Except, of course, not everyone gets the prime job with the astronomical compensation. Top law firms don’t pay top money for non-top students. Garrison Keillor was being ironic when he suggested that all students are in the top 10%. Not to mention arithmetic twice in one article, but not everyone can be at the top of the class and score that $200,000/year position.

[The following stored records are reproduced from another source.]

crystal  system  functional  remark  result
amorphous Al2O3 with 7.2 OH per nm²  reaction MoCl5 → MoCl4* + Cl* at a full inhibitor layer of butyl(dimethylamino)dimethylsilane (bound by SiMe2(nBu)(NMe2) + H* → SiC6H15* + C2H7N; 2.7 per nm²), less one molecule per cell,, 1.11 nm² cell  HSE06-D3(BJ)//r²SCAN+rVV10  not checked against measurements; an unconfirmed saddle; one patch of a glass that a learned potential made; the reference layer relaxed to a lower form; the slab has a lower form  ΔE‡ relative to the separated reactants -0.19 eV; barrier height measured from the adsorbed state 1.13 eV; ΔE‡ shift of the TS level by the inhibitor (inhibited − uninhibited, best site on each) 1.77 eV
isolated Ag⁰–Cd⁰ atom pair  lowest state found, impact parameter b = 0, vs. E_cm  scalar-relativistic r²SCAN  not checked against measurements  classical turning point at 1000 eV 0.709 Å; classical turning point at 3000 eV 0.512 Å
Computed values

## amorphous InGaZnO4 of low density (5.24 g/cm³), interstitial H (charge 0; as H on metal; nearest metals Zn at 1.7 Å, Zn at 1.8 Å, In at 3.0 Å, Zn at 3.1 Å and Ga at 3.5 Å)
LAK on r2SCAN geometries results
remark: not checked against measurements; a learned potential made the glass; the structure isn't a minimum in HSE06; this form is never the stable one in HSE06
rms width of the whole ESR spectrum from In, Ga and H hyperfine coupling: 14.7 mT
rms width of the whole ESR spectrum from In, Ga and H hyperfine coupling with the dominant nucleus omitted: 7.2 mT
PR_spin (fraction of cell, ≈170 atoms): 0.053

## amorphous InGaZnO_x (In/Ga/Zn molar ratio 3/1/2), O vacancy (charge +1; the missing O was bonded to 3 In; nearest metals In at 2.1 Å, In at 2.3 Å, In at 3.0 Å, Zn at 3.4 Å and Zn at 3.4 Å)
HSE06 on r2SCAN geometries results
remark: not checked against measurements; a learned potential made the glass; it may ionize in a larger cell; this form is never the stable one in HSE06
rms width of the whole ESR spectrum from In, Ga and H hyperfine coupling: 479.5 mT
rms width of the whole ESR spectrum from In, Ga and H hyperfine coupling with the dominant nucleus omitted: 52.5 mT
PR_spin (fraction of cell, ≈170 atoms): 0.031

## amorphous Ga-Zn oxide (Ga:Zn = 1:5), O vacancy holding one H (charge 0; with one electron trapped on metals)
HSE06 on r2SCAN geometries results
remark: not checked against measurements; a learned potential made the glass; such forms are almost never the stable ones; some sites may ionize in a larger cell; some sites aren't minima in HSE06
site-averaged root-mean-square width of the overall ESR hyperfine envelope from In, Ga and H nuclei (11 sites): 37.7 mT
standard deviation σ of the entire electron paramagnetic resonance spectrum due to indium, gallium and hydrogen hyperfine splittings, smallest of 11 sites: 0.8 mT
DFT results

compound & space group & functional & result \\
\hline
AlSn$_3$Ti$_5$ & P6$_3$/mcm & DFT (r2SCAN) & partial DOS of Ti 3d states at E$_F$ per eV and Ti atom 0.94; partial DOS of Al 3p states at E$_F$ per eV and Al atom 0.23; partial DOS of Sn 5s states at E$_F$ per eV and Sn atom 0.010; partial DOS of Sn 5p states at E$_F$ per eV and Sn atom 0.093 \\
AlAuZr & P-62m & DFT (r2SCAN) & formation energy per atom -0.70 eV/atom \\
AlAuHf$_2$ & Amm2 & DFT (r2SCAN) & ⟨V$_{Bader}$⟩(Hf) 16.7 Å3; ⟨V$_{Bader}$⟩(Au) 27.6 Å3; ⟨V$_{Bader}$⟩(Al) 16.0 Å3 \\
RbCuTiS3 & P21/m & DFT (r2SCAN) & convex hull distance ΔE$_{hull}$ 7 meV per atom; atomisation energy per atom 4.33 eV/atom; ρ 3.72 g/cm3 \\
PdRu$_4$Zr$_5$ & P4/mmm & DFT (r2SCAN) & theoretical E$_g$ 0.00 eV \\
Y2Ni5Cu5 & Pmmm & DFT (r2SCAN) & cell volume per atom 13.8 Å3/atom \\
As$_2$MgNi$_4$ & P4$_2$/mnm & DFT (r2SCAN) & unscreened Drude ħω_p 3.60 eV; lowest of the three principal unscreened plasma energies 3.24 eV; lowest plasmon excitation energy 18.21 eV; −ε$_1$/ε$_2$ at 633 nm 0.25; solar absorptivity of the opaque material 40 %; luminous transmittance T$_{lum}$ for a 10 nm thin film 34 % \\
C$_{16}$H$_{14}$N$_4$O$_4$ & P-1 & r²SCAN+rVV10 & average net Bader charge per C atom 0.34 e; average net Bader charge per H atom 0.11 e; average net Bader charge per O atom -0.83 e; average net Bader charge per N atom -0.90 e \\
La2FeNi3As4 & P-4m2 & DFT (r2SCAN) & shear modulus G 57.5 GPa; Young's modulus of elasticity 148 GPa; ν 0.29; ρ 7.77 g/cm3; bulk modulus of elasticity 115 GPa; universal anisotropy index (5G_V/G$_R$ + K$_V$/K$_R$ − 6) 0.23 \\
C$_{20}$H$_{14}$F$_4$I$_2$N$_2$O$_4$ & P-1 & r²SCAN+rVV10 & convex hull distance ΔE$_{hull}$ 341 meV per atom; atomisation energy per atom 4.96 eV/atom; ρ 2.15 g/cm3; E$_{form}$ (SOC) -0.304 eV/atom \\
BaCaGe & Pnma & DFT (r2SCAN) & first-neighbor distance r(Ca–Ge) 3.10 Å; first-neighbor distance r(Ba–Ge) 3.39 Å \\
AmK$_5$O$_6$ & C2/m & r²SCAN shifted to the HSE06 gap & refractive index n for 589 nm light polarised normal to (001) 2.02; refractive index n along [010] at λ = 589 nm 2.13; refractive index n along [100] at λ = 589 nm 2.16 \\
Ca2LaZn2Ge2 & R-3m & r²SCAN+rVV10 & second-order elastic constant C$_{11}$ 131 GPa; second-order elastic constant C$_{12}$ 26.6 GPa; second-order elastic constant C$_{13}$ 16.0 GPa; second-order elastic constant C$_{33}$ 62.5 GPa; second-order elastic constant C$_{44}$ 15.1 GPa; second-order elastic constant C$_{14}$ 4.5 GPa \\
Bi$_2$La$_4$N & P2$_1$/m & r²SCAN+rVV10 & DOS at E$_F$ with SOC 0.59 per eV per atom \\
Cl$_8$CrK$_5$ & Cmmm & r²SCAN+U+rVV10 & convex hull distance ΔE$_{hull}$ 51 meV per atom; ρ 1.93 g/cm3 \\
AuSr$_2$ & Pnma & DFT (r2SCAN) & spectral reflectance R(λ) at 450 nm 56 %; spectral reflectance R(λ) at 550 nm 69 %; spectral reflectance R(λ) at 633 nm 65 %; spectral reflectance R(λ) at 650 nm 65 % \\
CaNp$_3$O$_{12}$Rb$_4$ & Im-3m & r²SCAN+U & first-neighbor distance r(Np–O) 1.93 Å; first-neighbor distance r(Ca–O) 2.38 Å; first-neighbor distance r(Rb–O) 3.05 Å \\
NaFeAlH6 & P312 & DFT (r2SCAN) & electron DOS effective mass 1.8 m_0; N$_c$ at 300 K 6e+19 cm⁻³; energy offset of the second conduction band from the first 1.22 eV; hole mass 9.4 m_0; density of states effective mass of holes 14 m_0; valence band effective density of states N$_v$ at 300 K 1.3e+21 cm⁻³ \\
NaSn & I41/acd & DFT (r2SCAN) & electron DOS effective mass 1.6 m_0; N$_c$ at 300 K 5.1e+19 cm⁻³; energy offset of the second conduction band from the first 0.00 eV; hole mass 0.26 m_0; density of states effective mass of holes 0.40 m_0; valence band effective density of states N$_v$ at 300 K 6.2e+18 cm⁻³ \\
GePt$_8$Si$_2$ & C2/m & DFT (r2SCAN) & second-order elastic constant C$_{44}$ 41.1 GPa; second-order elastic constant C$_{55}$ 67.2 GPa; second-order elastic constant C$_{66}$ 96.2 GPa; second-order elastic constant C$_{15}$ -8.3 GPa; second-order elastic constant C$_{25}$ -22.8 GPa; second-order elastic constant C$_{35}$ 44.5 GPa \\
Mo$_2$Zr & P6$_3$/mmc & DFT (r2SCAN) & ⟨V$_{Bader}$⟩(Zr) 14.9 Å3; ⟨V$_{Bader}$⟩(Mo) 20.0 Å3 \\
Cs6CmS4 & P63mc & r²SCAN+rVV10 & largest local spin moment inside an integration sphere 6.63 μ_B; mean spin-splitting energy over the uppermost 1 eV of the occupied bands 0.000 eV; mean spin-splitting energy over the first 1 eV of the unoccupied bands 0.008 eV; altermagnetic stabilisation energy, min E$_{other}$ − min E$_{AM}$ 6.0 meV per magnetic atom \\
Tl2UI4Br2 & C2/m & r²SCAN+U & electron DOS effective mass 3.8 m_0; N$_c$ at 300 K 1.8e+20 cm⁻³; gap to the next-higher conduction band in the same spin channel 0.04 eV; exchange splitting between the conduction band minima of the two spin channels 1.05 eV; hole mass 3.3 m_0; density of states effective mass of holes 2.9 m_0 \\
Al$_3$BaZn & I4mm & DFT (r2SCAN) & bare plasma frequency ω$_{pl}$ 4.50 eV; root-mean-square Fermi velocity 7.21 ×10⁵ m/s; product of electrical resistivity ρ and carrier mean free path λ 18.7 ×10⁻¹⁶ Ω m²; minimum plasma frequency 3.47 eV; largest principal plasma frequency 4.94 eV; ρλ along the most favorable axis 16.5 ×10⁻¹⁶ Ω m² \\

Choosing the wrong law school reminds me of the game of chicken: two cars hurtling toward one another at unsafe speed. The loser driver is the one who turns away avoiding the deadly crash. Henry Kissinger, making an analogy to nuclear deterrence, suggested the winning strategy: rip out the steering wheel, wave it out the window so the other driver can see it, then hurl the steering wheel away from the car. When the other driver knows that his opponent cannot change course, he must choose to turn off. Stanley Kubrick, George C. Scott, and Peter Sellers explained this concept more succinctly in their 1964 film, Dr. Strangelove or How I Learned to Stop Worrying and Love the Bomb.
It could be argued that being graduated from a private law school with crippling debt isn’t as bad as mutually assured destruction and the flaming end of all sentient life on the planet. But there are some vague similarities. Go big or go home. If our daughters do go to the expensive private law school, they better be “all in.” Failure is not an option. But, by definition, some number of students will fail. (And don’t get me started about the kids who flunk out; they have unsustainable debt and no earthly way of earning enough to pay it back.)
How can loving parents determine, in advance, whether or not their child will be one of the ones at the top of her class for whom $200,000 in debt is a path worth considering? Perhaps a more insightful author than I might have some insight. As Yogi Berra pointed out, "It's hard to make predictions, especially about the future." For now, all I can say is that the consequences of being wrong about private law school are severe. Buying a lottery ticket for a dollar is more than reasonable by comparison. It’s critical to know the odds before walking into the casino. And walking past the casino is frequently the better plan.